XLSReadWriteII 5 migration issues
Posted: Thu Jan 03, 2013 1:34 pm
Hello,
We have just purchased version 5 of XLSReadWriteII for the promises in the release notes about memory usage and speed improvements are what we are looking for. However, the migration is definitely not easy and this post will be quite lengthy.
For any of the changes I mention here, I can provide a diff file if need be as we store all our sources in SVN.
Here are the remarks:
- The fact that all files have been renamed means it's extremely hard to keep track of the changes we had made to version 4. And we did quite a few changes because we ported it to x64, fixed a few warnings and bugs. I know you intend on allowing to have all versions alongside each other, but that's of little use to us and thus very annoying. We use branches for that kind of things as it's much more flexible.
- As indicated by another member, the $I statements for all BIFF_ files are bogus, looks like the BIFF_ files were meant to be placed in their own subfolder.
- We have a "zero warning / zero hint" policy here and we expect third party vendors to have the same. However, in this case we had to modify 6 files for various unused variables, return value not set and suspicious casts.
- BIFF_EncodeFormulaII5 uses an ugly construct for its TTokenName constant where it could simply use array[TTokenType] of string
- BIFF_Utils5 and XLSHTMLParse5 both define the XLSGetHashCode function, which I found out because that function is NOT x64 compatible. In version 4 I had to fix it once, but now I had two places to apply the change. It is not compatible with x64 because the calling convention is not the same, the parameters are not in the same registers.
- Despite what the announcement email claims, version 5 is not compatible with x64 because it systematically casts pointers to integers. This MUST NOT be done and has to be replaced by casts to NativeUInt, or NativeInt when negative offsets may arise. I had to apply this type of change to 29 files just like I did for version 4, but I did not expect those bugs to still be here in version 5
- TXLSReadII.LoadFromStream inside BIFF_ReadII5 should let EAbort escape instead of reraising it as Exception. EAbort is meant to be silent, the current construct means it is replaced by a non silent exception.
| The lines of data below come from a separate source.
Al -1.508 9.084 -7.114
Al -6.098 10.896 -7.11
Al 3.077 10.909 -7.098
Al -10.684 12.741 -7.092
Al -1.509 12.714 -7.117
Al -6.091 14.538 -7.11
Al -1.506 16.346 -7.119
Al -10.678 16.355 -7.107
Al -6.091 18.168 -7.107
Al -10.678 19.982 -7.107
Al -6.091 21.798 -7.11
Al -10.684 23.596 -7.092
Al -10.695 9.084 -7.031
Mo -8.809 7.269 -6.497
Mo 0.378 7.267 -6.49
Mo -4.211 9.084 -6.492
Mo -8.809 10.899 -6.497
Mo 0.378 10.902 -6.49
Mo -13.386 12.732 -6.467
Mo -4.208 12.717 -6.491
Mo -8.788 14.539 -6.483
Mo 0.382 14.532 -6.495
Mo -13.38 16.354 -6.484
Mo -4.199 16.351 -6.481
Mo -8.788 18.168 -6.486
Mo -13.38 19.982 -6.484
Mo -4.199 19.985 -6.481
Mo -8.788 21.798 -6.483
Mo -13.386 23.605 -6.467
Al -6.934 5.444 -5.333
Al 2.239 5.447 -5.335
Al -2.352 7.27 -5.336
Al -6.939 9.084 -5.333
Al 2.237 9.084 -5.335
Al -11.534 10.938 -5.309
Al -2.352 10.898 -5.336
Al -6.934 12.724 -5.333
Al 2.239 12.721 -5.335
Al -11.522 14.548 -5.321
Al -2.352 14.527 -5.338
Al -6.933 16.352 -5.331
Al -11.522 18.168 -5.33
Al -2.342 18.168 -5.345
Al -6.933 19.984 -5.331
Al -11.522 21.788 -5.321
Al -0.34 5.464 -4.521
Al -4.929 7.268 -4.511
Al -9.521 9.084 -4.497
Al -0.341 9.084 -4.512
Al -4.929 10.9 -4.511
Al -9.51 12.725 -4.504
Al -0.34 12.704 -4.521
Al -14.102 14.531 -4.507
Al -4.929 14.528 -4.509
Al -0.328 16.314 -4.533
Al -9.511 16.354 -4.506
Al -14.099 18.168 -4.507
Al -4.923 18.168 -4.509
Al -9.511 19.982 -4.506
Al -14.102 21.805 -4.507
Al -4.929 21.808 -4.509
Mo 1.523 3.648 -3.375
Mo -3.074 5.455 -3.359
Mo -7.663 7.267 -3.361
Mo 1.518 7.27 -3.358
Mo -3.074 9.084 -3.356
Mo -7.663 10.901 -3.361
Mo 1.518 10.898 -3.358
Mo -3.074 12.713 -3.359
Mo -7.654 14.535 -3.351
Mo 1.523 14.521 -3.375
Mo -12.241 16.351 -3.351
Mo -7.651 18.168 -3.35
Mo -12.241 19.986 -3.352
Mo -12.245 12.72 -3.347
Mo -3.053 16.353 -3.345
Mo -3.053 19.983 -3.345
Al -1.168 18.168 -2.81
Al -1.178 3.656 -2.75
Al -5.771 5.454 -2.731
Al -1.185 7.27 -2.735
Al -5.772 9.084 -2.735
Al -10.356 10.906 -2.723
Al -1.185 10.898 -2.735
Al -5.771 12.714 -2.731
Al -10.354 14.538 -2.725
Al -1.178 14.512 -2.75
Al -14.94 16.344 -2.743
Al -5.764 16.356 -2.732
Al -10.355 18.168 -2.728
Al -14.94 19.993 -2.743
Al -5.764 19.981 -2.732
Al 0.702 1.846 -1.811
Al -3.897 3.643 -1.777
Al 0.701 5.461 -1.778
Al -3.884 7.269 -1.767
Al -8.468 9.084 -1.764
Al 0.701 9.084 -1.768
Al -3.884 10.899 -1.767
Al -8.47 12.719 -1.765
Al 0.701 12.708 -1.778
Al -13.056 14.537 -1.76
Al -3.897 14.526 -1.777
Al 0.702 16.322 -1.811
Al -8.468 16.353 -1.764
Al -13.048 18.168 -1.768
Al -3.864 18.168 -1.755
Al -1.924 1.865 -0.894
Al -1.921 5.45 -0.89
Al -6.504 7.268 -0.886
Al -1.917 9.084 -0.887
Al -6.504 10.9 -0.886
Al -11.091 12.72 -0.882
Al -1.921 12.718 -0.89
Al -6.502 14.536 -0.885
Al -1.924 16.304 -0.894
Al -11.092 16.352 -0.884
Al -15.664 18.168 -0.915
Al -6.497 18.168 -0.886
Al 0 0 0
Mo 0 3.653 0
Mo -4.588 5.452 0
Mo 0 7.264 0
Mo -4.589 9.084 0.001
Mo -9.174 10.902 0.002
Mo 0 10.904 0
Mo -4.588 12.716 0
Mo -9.174 14.536 0.002
Mo 0 14.516 0
Mo -13.777 16.351 -0.001
Mo -4.57 16.351 0.005
Al -2.665 3.644 0.902
Al -2.669 7.267 0.887
Al -7.257 9.084 0.889
Al -2.669 10.901 0.887
Al -7.257 12.72 0.886
Al -11.845 14.536 0.889
Al -2.665 14.524 0.902
Al -7.255 16.352 0.889
Al -5.291 7.269 1.768
Al -5.291 10.9 1.768
Al -9.878 12.719 1.77
Al -5.292 14.537 1.765
Al -9.879 16.353 1.769
Al -3.408 5.456 2.733
Al -3.403 9.084 2.727
Al -7.992 10.906 2.728
Al -3.408 12.712 2.733
Al -7.994 14.538 2.729
Mo -6.105 9.084 3.363
Mo -6.103 12.72 3.351
Mo -10.694 14.535 3.356
Al -4.237 7.268 4.501
Al -4.237 10.9 4.501
Al -8.837 12.725 4.508
Al -6.814 10.938 5.313
Mo -4.949 9.084 6.476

Getting EAbort here is quite simple, create a password handler that raises it when the user has decided to click "Cancel" on the dialog he has been presented.
- TXLSWorkbook is missing the SheetByName method, but it was easy to add it.
- TXLSWorkbook is missing a way to insert a new sheet at a given index. In v4, one wrote XLS.Sheets.Insert(Index) but now it's impossible and I could not find a trivial way to code it.
- TXc12DefinedNames uses a hash table to speed up the lookup of values, which is a good idea. However, this hash is almost always empty when reading an existing Excel file because names are added via the Add method that takes no parameters. The issue I encountered came from TXLSNames not being able to find a named cell area, so I fixed it by adding values to the hash table inside the TXLSNames.AfterRead method. I believe this issue should be looked at in more details because there are many cases when the hash is empty despite the list containing elements.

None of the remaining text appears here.